Your SSD Drives May Brick After 40,000 Hours

On 2020-03-20, HPE issued customer bulletin a00097382en_us (located here) which states:

HPE SAS Solid State Drives – Critical Firmware Upgrade Required for Certain HPE SAS Solid State Drive Models to Prevent Drive Failure at 40,000 Hours of Operation.

The HPE bulletin further states:

After the SSD failure occurs, neither the SSD nor the data can be recovered. In addition, SSDs which were put into service at the same time will likely fail nearly simultaneously. Restoration of data from backup will be required in non-fault tolerance modes (e.g., RAID 0) and in fault tolerance RAID mode if more drives fail than what is supported by the fault tolerance RAID mode logical drive.
(Editor’s Note: boldface is mine).

This issue appears to not only affect HPE drives. Dell issued a notice (located here) that deals with the same issue. In its notice Dell says that the disks that are affected were made by SanDisk. There is a good chance that smaller vendors, or vendors that are no longer around may also have used SanDisk drives that have this same issue. We recommend checking all SSD drives to make sure that they have the latest firmware. You may also want to check if they are approaching 40,000 hours of usage.

The Bad News

Organizations often encounter drive failure issues. Usually it is merely an inconvenience as it is rather simple to replace a drive; however, in this particular case such a drive failure could be a catastrophic event. Why? When these drives hit 40,000 hours, the data on the drives becomes unrecoverable. If these drives are being used in a RAID configuration, and if all the drives for a particular RAID were placed into service at the same time, the data protection that RAID offers will be useless as all the drives will hit this issue simultaneously.
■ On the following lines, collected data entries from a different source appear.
According to ML-r²SCAN+rVV10 with HSE06 band edges, hexagonal BN(0001)/CaZrO3(001) has a VBO (BN relative to CaZrO3) of 0.71 eV. At the ML-r²SCAN+rVV10 with HSE06 band edges level, cubic ZnS(110)/Mg2Sn(111) shows a VBO (ZnS relative to Mg2Sn) of -2.40 eV. According to ML-r²SCAN+rVV10 with HSE06 band edges, In5Cl9(01-12)/Lu2SiO5(11-1) has a VBO (In5Cl9 relative to Lu2SiO5) of 0.65 eV. At the ML-r²SCAN+rVV10 with HSE06 band edges level, trigonal La2O3(01-11)/AgI(110) shows a VBO (La2O3 relative to AgI) of -0.92 eV.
V2Re2SiB3 (P63/mmc)
functional: ML-r2SCAN
predicted band gap: 0.00 eV

CdMn gate electrode on amorphous SiO2
functional: ML-r2SCAN
remark: a learned potential made the glass
unrelaxed work of separation: 0.09 J/m²

Sr24TiTe40W7 (P-31m), (20-21)-oriented surface
functional: ML-r2SCAN
surface energy: 0.35 J/m²

junction between PbTi0.25Ge0.75O3 and NaSbO3, pseudomorphic on La0.5Y0.5ScO3(001)
functional: an ML model of a dielectric-dependent hybrid + spin-orbit coupling
remark: this method failed a lab check
hole barrier from the first layer into the second: 1.46 eV

Bi3Sn (R-3m), (10-14)-oriented surface
functional: ML-r2SCAN+rVV10
surface energy: 0.45 J/m²

Fe7SeO4F22 (R-3m)
functional: ML-r2SCAN+U and HSE06
static permittivity: 7.0

amorphous Pr2O3 on InGaP2
functional: ML-r2SCAN with hybrid band edges
remark: a learned potential made the glass; this method failed a lab check; 4f levels left out
electron barrier: 1.57 eV

La4Si4O11 (Pm)
functional: ML-r2SCAN
energy of formation: -3.20 eV per atom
| compound | space group | functional | remark | result |
|---|---|---|---|---|
| Cr₃In₃Fe₂SiRh₇ | No. 164 | ML-r²SCAN | - | plasma frequency ωp 2.43 eV |
| BeTeS3 | Pna21 | ML-r²SCAN+rVV10 | without LO-TO splitting | highest optical phonon frequency at Γ 613 cm-1 |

Crystal & Space group & Functional & Reflectivity at 633 nm [%] \\
\hline
monoclinic Mg2Ni3Pt4 & C2/m & ML-r2SCAN meta-GGA & 64.5 \\
hexagonal CsMo8 & P6/mmm & ML-r2SCAN meta-GGA & 55.0 \\
Mn4GaGe3 & R3 & ML-r2SCAN meta-GGA & 54.2 \\
triclinic PtAg2Au2 & P-1 & ML-r2SCAN meta-GGA & 61.2 \\
orthorhombic Y2IrPtCo4 & Amm2 & ML-r2SCAN meta-GGA & 58.5 \\
rhombohedral Ti2NbN & R-3m & ML-r2SCAN meta-GGA & 55.6 \\
cubic Sr2YPtO6 & Fm-3m & ML-r2SCAN meta-GGA & 10.2 \\
orthorhombic In5W4Mn & Cmmm & ML-r2SCAN meta-GGA & 57.4 \\
orthorhombic MgMn4 & Immm & ML-r2SCAN meta-GGA & 52.9 \\
tetragonal ScCuBAs & P4/nmm & ML-r2SCAN meta-GGA & 46.1 \\
Ca3Ag4Ga4 & Immm & ML-r2SCAN meta-GGA & 71.5 \\
tetragonal ScPrRuCu & P4mm & ML-r2SCAN meta-GGA & 54.6 \\
tetragonal BaAg4Se3 & P4/mmm & ML-r2SCAN+rVV10 & 27.3 \\
cubic LaZr3N & Pm-3m & ML-r2SCAN meta-GGA & 54.3 \\
tetragonal Ta5VMn4 & P4/mmm & ML-r2SCAN meta-GGA & 56.9 \\
orthorhombic LaY2Sc3Ir2Ni & Cmm2 & ML-r2SCAN meta-GGA & 51.1 \\
rhombohedral TiRu2O6 & R-3m & ML-r2SCAN meta-GGA & 29.4 \\
orthorhombic Ca2RuBi6 & Pmm2 & ML-r2SCAN meta-GGA & 60.6 \\
tetragonal Ru4TcIn5 & P4/mmm & ML-r2SCAN meta-GGA & 44.3 \\
orthorhombic La6IrAg5 & Cmmm & ML-r2SCAN meta-GGA & 48.8 \\
orthorhombic La5AgIr6 & Cmmm & ML-r2SCAN meta-GGA & 57.5 \\
orthorhombic Mg3Rh3Ga2 & Immm & ML-r2SCAN meta-GGA & 56.5 \\
cubic AuBaGa & F-43m & ML-r2SCAN meta-GGA & 60.1 \\
tetragonal AgPb4Te5 & I4/mmm & ML-r2SCAN+rVV10 & 56.8 \\
orthorhombic ScAs2 & Pnnm & ML-r2SCAN meta-GGA & 46.1 \\
tetragonal YScRu8 & I4mm & ML-r2SCAN meta-GGA & 68.0 \\
Sr2Ac2AlZnAu2 & Pmmm & ML-r2SCAN meta-GGA & 59.7 \\
monoclinic HfNbCo7Si4Ge4 & C2 & ML-r2SCAN meta-GGA & 48.1 \\
tetragonal FeGaPdZn & I-4m2 & ML-r2SCAN meta-GGA & 58.5 \\
tetragonal YZrMn6Al7Ga2 & I4mm & ML-r2SCAN meta-GGA & 53.7 \\
tetragonal Zr4ScTaZn2Ge3 & I-4m2 & ML-r2SCAN meta-GGA & 49.8 \\
SrY18Ag15Te6 & C2/m & ML-r2SCAN+rVV10 & 44.5 \\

The drives in question are certain 800GB and 1.6TB SAS models. The exact models are listed in the service bulletins.

The Good News

The good news is that the 40,000-hour limit will not hit the user community until October 2020. Better news is that HPE and Dell have developed tools to check and correct this issue if your vSphere, Linux or Windows systems have drives that will be affected by the issue. For HPE systems please refer to customer bulletin a00097382en_us for complete information regarding this issue (located here). Dell systems please refer to the customer service bulletin located here.

It should also be noted that this is a separate issue from the one addressed by HPE in Customer Bulletin a00092491en_us (located here) which covers a critical issue for HPE SAS SSD drives that fail after 32,768 hours of operation.